Retrieval reference
Score and rank corpus entries against a query using KeywordRetriever, a token-overlap retriever that applies stemming, stopword filtering, and per-field weights across path, summary, content, and related fields.
Classes
| Class |
Description |
RetrievalHit |
A single retrieval result holding the matched entry, its score, and the match reason. |
RetrieverProtocol |
Any object with a retrieve(query, corpus, k) method. |
KeywordRetriever |
Token-overlap retriever with path / summary / content / related weights. |
RetrievalHit
RetrievalHit is a dataclass representing one item returned by a retriever.
Fields
| Field |
Type |
Default |
entry |
RetrievalEntry |
|
score |
float |
|
match_reason |
str |
|
RetrieverProtocol
Structural protocol — any class that implements retrieve(query, corpus, k) satisfies it.
Methods
| Method |
Parameters |
Returns |
Description |
retrieve |
query: str, corpus: CorpusProtocol, k: int = 3 |
Iterable[RetrievalHit] |
Retrieve the top-k hits for query from corpus. |
KeywordRetriever
Token-overlap retriever that scores entries by stemmed keyword matches, weighted by field (path, summary, content, related).

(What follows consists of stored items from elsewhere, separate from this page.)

DFT results

CoSn2 [I4/mcm, #140]
functional: MACE-MPA-0 (machine-learned potential)
volume per atom: 18.6 Å3/atom
experiment: volume = 18.42 Å³/atom (diffraction)

BaMgPb [P4/nmm, #129]
functional: HSE06
volume per atom: 34.2 Å3/atom

Hf3Nb3CoSb2 [P-62m, #189]
functional: HSE12s
volume per atom: 19.0 Å3/atom

Rh4Ni3Ge [I4/mmm, #139]
functional: r²SCAN
remark: doubtful
volume per atom: 12.7 Å3/atom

Computed values

1. Al (100) (Fm-3m) on SrMoO4 (001) (I41/a): r2SCAN+rVV10 shortest interatomic distance across the interface 1.83 angstrom, interface dipole 0.912 eV
2. Im-3m Na(110) on P2/c GdTaO4(001): r2SCAN+rVV10 shortest interatomic distance across the interface 2.24 angstrom, interface dipole -0.339 eV
3. CoSi2 (110) (Fm-3m) on Ge (100) (Fd-3m): r2SCAN+rVV10 shortest interatomic distance across the interface 2.19 angstrom, interface dipole 0.679 eV
4. Ni2Si (100) (Pnma) on AlGaAs2 (001) (P-4m2) [zincblende (100)]: r2SCAN+rVV10 shortest interatomic distance across the interface 2.25 angstrom, interface dipole -0.0441 eV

At the hybrid DFT (HSE06) level, interstitial H near the interface of SiO2 on the polar faces of 4H-SiC (1.1 Å into the amorphous SiO2 from interface 2, the C face, (000-1), of 4H-SiC against SiO2, bonded to 1 O at charge +1, bonded to 1 O at charge -1) (remark: one site in one model; shallow levels aren't counted; probably a metastable form; the H stays a proton, with its electrons on the stack's own atoms; its depth differs with its charge) shows a thermodynamically stable charge state with EF at the 4H-SiC valence band maximum of 1 e and a defect charge state with the Fermi level at the conduction band edge of 4H-SiC of -1 e.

DFT results

(100) CuAg3 surface (P4/nmm), 8.5 Å film
functional: r2SCAN meta-GGA
mean distance to the nearest neighbour: 2.676 Å
distance between the film's outermost nuclei: 7.171 Å
shortest distance between two atoms: 2.403 Å

In2AsSb (Pmc21), neutral O interstitial, 32-atom cell
functional: r2SCAN meta-GGA
largest shift of a host atom: 0.754 Å

Ta2W2Mo (R-3m)
functional: DFT (PBEsol)
density of states within about 0.2 eV of the Fermi level: 0.503 states/eV per atom
shear modulus (Hill average): 101.3 GPa
Young's modulus (Hill average): 269.8 GPa
elastic constant C11: 394.9 GPa
elastic constant C12: 199.9 GPa
elastic constant C13: 205.6 GPa

Sn2Pt2Mg3 (P6_3/mmc), Ag-for-Mg substitution (11-fold site), 1 in 18
functional: DFT (PBEsol)
substitution energy: 0.35 eV

Ag2CaGeF8 (Cmmm)
functional: HSE06 hybrid DFT
calculated band gap: 3.81 eV

Zr4C3P (R-3m)
functional: r2SCAN meta-GGA
density of states within about 0.2 eV of the Fermi level: 0.151 states/eV per atom

TiTaCN (R3m), B substituting for C, 1 in 7
functional: LAK
remark: doubtful: it includes the strain energy of another functional's geometry
substitution energy: 0.51 eV

(110) SrGeV2O8 surface (C2/m), 9.2 Å film
functional: HSE06 hybrid DFT
mean distance to the nearest neighbour: 1.766 Å
distance between the film's outermost nuclei: 11.25 Å
shortest distance between two atoms: 1.571 Å

(010) BiHfSr2O6 surface (P2_1/c), 8.9 Å film
functional: MACE-MPA-0 (machine-learned potential)
surface energy: 0.74 J/m²

Zr7C3N4 (C2/m), P-for-N substitution (site 1 of 2), 1 in 12
functional: r2SCAN meta-GGA
density of states within about 0.4 eV of the Fermi level: 0.255 states/eV per atom

GaY8Ge3Te4 (R-3m), neutral antisite Ge on the Te sublattice (site 2 of 2), 32-atom cell
functional: r2SCAN+SOC
density of states within about 0.4 eV of the Fermi level: 0.478 states/eV per atom

Pd5TiSi (P4/mmm), neutral Pd vacancy (11-fold site), 28-atom cell, from the pure elements
functional: r2SCAN meta-GGA
formation energy: 2.17 eV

Entries below min_score are excluded when a threshold is set.
Constructor
| Parameters |
Type |
Default |
Description |
min_score |
float | None |
None |
Minimum score threshold; hits below this value are excluded from results. |
Methods
| Method |
Parameters |
Returns |
Description |
retrieve |
query: str, corpus: CorpusProtocol, k: int = 3 |
list[RetrievalHit] |
Return the top-k scored and ranked RetrievalHit objects for query. |
Constants
The following module-level constants control tokenization behavior during scoring.
Stopwords
| Constant |
Type |
Members |
_STOPWORDS |
frozenset |
'a', 'an', 'the', 'how', 'do', 'does', 'i', 'to', 'with', 'for', 'is', 'are', 'of', 'in', 'on', 'at', 'and', 'or', 'but', 'can', 'should', 'would', 'will', 'be', 'been', 'by', 'my', 'me', 'we', 'it', 'this', 'that', 'these', 'those' |
Stem suffixes
| Constant |
Type |
Members (in order) |
_STEM_SUFFIXES |
tuple |
'ations', 'ation', 'ators', 'ator', 'ates', 'ate', 'ings', 'ing', 'ions', 'ion', 'ities', 'ity', 'ies', 'ers', 'ed', 'er', 'es', 's' |
Source files
src/attune_rag/retrieval.py
Tags
retrieval, keyword, scoring, ranking